Answer to Exercise 2.2.

On one hand, we could just brute-force the answer, by repeatedly looking for “AC” substrings and replacing them with “CCA” substrings:

AAAC	$\to$	AAACCA
AAACCA	$\to$	AACCACA
AACCACA	$\to$	ACCACCCAA
ACCACCCAA	$\to$	CCACCCACCAA
CCACCCACCAA	$\to$	CCCCACCCCACAA
CCCCACCCCACAA	$\to$	CCCCCCACCCCCAAA
CCCCCCACCCCCAAA	$\to$	CCCCCCCCACCCCAAA
CCCCCCCCACCCCAAA	$\to$	CCCCCCCCCCACCCAAA
CCCCCCCCCCACCCAAA	$\to$	CCCCCCCCCCCCACCAAA
CCCCCCCCCCCCACCAAA	$\to$	CCCCCCCCCCCCCCACAAA
CCCCCCCCCCCCCCACAAA	$\to$	CCCCCCCCCCCCCCCCAAAA

In other words: the result is a string of 16 C’s, followed by 4 A’s.

Alternately, we could just notice the following: every time a C moves past an A, we replace that $C$ with two $C$ . Therefore, if we move a $C$ past two $A$ ’s in a row, we’d expect to repeat this “doubling” process twice, and have four $C$ ’s; in general, if we move a $C$ past $n$ $A$ ’s in a row, we’d expect to see $2^n$ $C$ ’s at the end, as we’ve doubled our $C$ ’s $n$ times in this process! This matches our results, as $2^4 = 16$ .

Sets

A second useful object, that we will often study in relation to strings, is the concept of a set:

Definition 2.7. A set $A$ is just a collection of things. We call those things the elements of $A$ , and write $x \in A$ to denote with symbols the statement ” $x$ is an element of $A$ “.

**Task goal**:
According to the text on string replacement and sets, what are "AC" substrings replaced with in the brute-force approach?

**Data block**:
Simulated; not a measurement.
{"formula": "Sc2(TeO3)3", "space_group": "Pnma", "property": "refractive index and optical absorption", "method": {"name": "r²SCAN by independent particles, moved to HSE06's gap, without excitons, local fields, phonons or spin–orbit coupling", "program": "dft", "known_error": "In our tests on 54 crystals with direct gaps over 1.2 eV, it missed the refractive index measured below the gap by 3% on average, while Abbe numbers were about a quarter too high, and absorption near the edge was often only half the measured."}, "notes": ["Local fields, which are strong in a molecule or a molecular ion, would lower the index most along its bonds, and can halve the birefringence. If p, d or f levels of Te form a band edge, spin–orbit coupling mixes them, which can brighten a weak or forbidden transition, though not one that parity forbids.", "The remaining notes are on the crystal's structure and ground state.", "The gap in r²SCAN is typically 20 to 30% too narrow, by our tests."], "caution": "Some of these results are doubtful; see the notes after them.", "structure": {"cell": {"a": 8.037, "b": 18.213, "c": 5.398}, "sites": [["Sc", "8d", 0.1854, 0.0637, 0.2094], ["Te", "4c", 0.1488, 0.25, 0.2732], ["Te", "8d", 0.135, 0.6292, 0.1882], ["O", "4c", 0.3533, 0.25, 0.45], ["O", "8d", 0.0626, 0.5716, 0.9038], ["O", "8d", 0.1513, 0.1227, 0.5371], ["O", "8d", 0.182, 0.5407, 0.3794], ["O", "8d", 0.2058, 0.1719, 0.0538]], "relaxed_in": "r²SCAN", "starting_structure": "a guess, made by putting other elements into another crystal's structure, and relaxing or resizing it with learned potentials"}, "values": {"refractive_index_at_long_wavelengths": 2.12, "electronic_permittivity": 4.48, "refractive_index_at_589_nm": 2.18, "refractive_index_at_589_nm_by_polarisation": {"along a": 2.12, "along b": 2.19, "along c": 2.23}, "birefringence_at_long_wavelengths": 0.1, "birefringence_at_589_nm": 0.11, "abbe_number": 25, "onset_of_direct_absorption_at_1_per_μm_eV": 4.6, "onset_above_band_gap_eV": 0.03, "onset_of_direct_absorption_at_10_per_μm_eV": 4.96, "direct_absorption_at_589_nm_per_μm": 0, "efficiency_of_an_ideal_solar_cell_0.5_μm_thick_by_direct_absorption_percent": 0.0}, "ground_state": {"method": "r²SCAN", "program": "dft", "energy_above_hull_meV_per_atom": 0, "magnetic_order": "none"}, "notes_on_the_results": {"notes": ["Every transition is moved up by 0.81 eV, which makes the least direct gap 4.57 eV, as in HSE06. That is also its band gap.", "The transition across r²SCAN's least direct gap, at Γ, is weak: its Kane energy 2|p|²/m is 0.63 eV, as a mean over polarisations (1.9 along a, 0.00 along b and 0.00 along c). That is summed over the 2 transitions within about 0.03 eV of the lowest. The first transition at that point whose mean Kane energy is 1 eV or more lies 0.29 eV higher.", "The polarisations' onsets lie close together: their spread, from where one reaches 1 per μm to where all do, is 0.07 eV.", "Up to 12 eV, the mean ε₂, smoothed by 0.1 eV, has peaks of 5.7 at 5.4 eV and 6.2 at 7.6 eV.", "Spin–orbit coupling, which is left out, narrows the least direct gap by 0.07 eV, and may move the onsets by as much.", "The onsets share the error of HSE06's gap. In our tests on crystals other than halides to which it gave 4 to 6 eV, HSE06 missed 14 measured band gaps by 0.4 eV on average, nearly always too narrow, and 28 edges of absorption by as much, either way."]}, "run_times": {"this_property": ["HSE06 single point with band energies (56 atoms, 8 k-points, bands at 4 k-points): 50 s on 32 vCPUs (Intel Xeon).", "r²SCAN single point with independent-particle optics (56 atoms, 24 k-points, 12-point k-mesh for the optics, 456 bands, k·p interpolation between the k-points): 81 s on 16 vCPUs (AMD EPYC).", "r²SCAN single point with independent-particle optics (56 atoms, 24 k-points, 1 k-point for the optics, 136 empty bands): 44 s on 16 vCPUs (Intel Xeon).", "Together these used 60 vCPU-minutes."]}}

**Answer to this task**:
"CCA" substrings.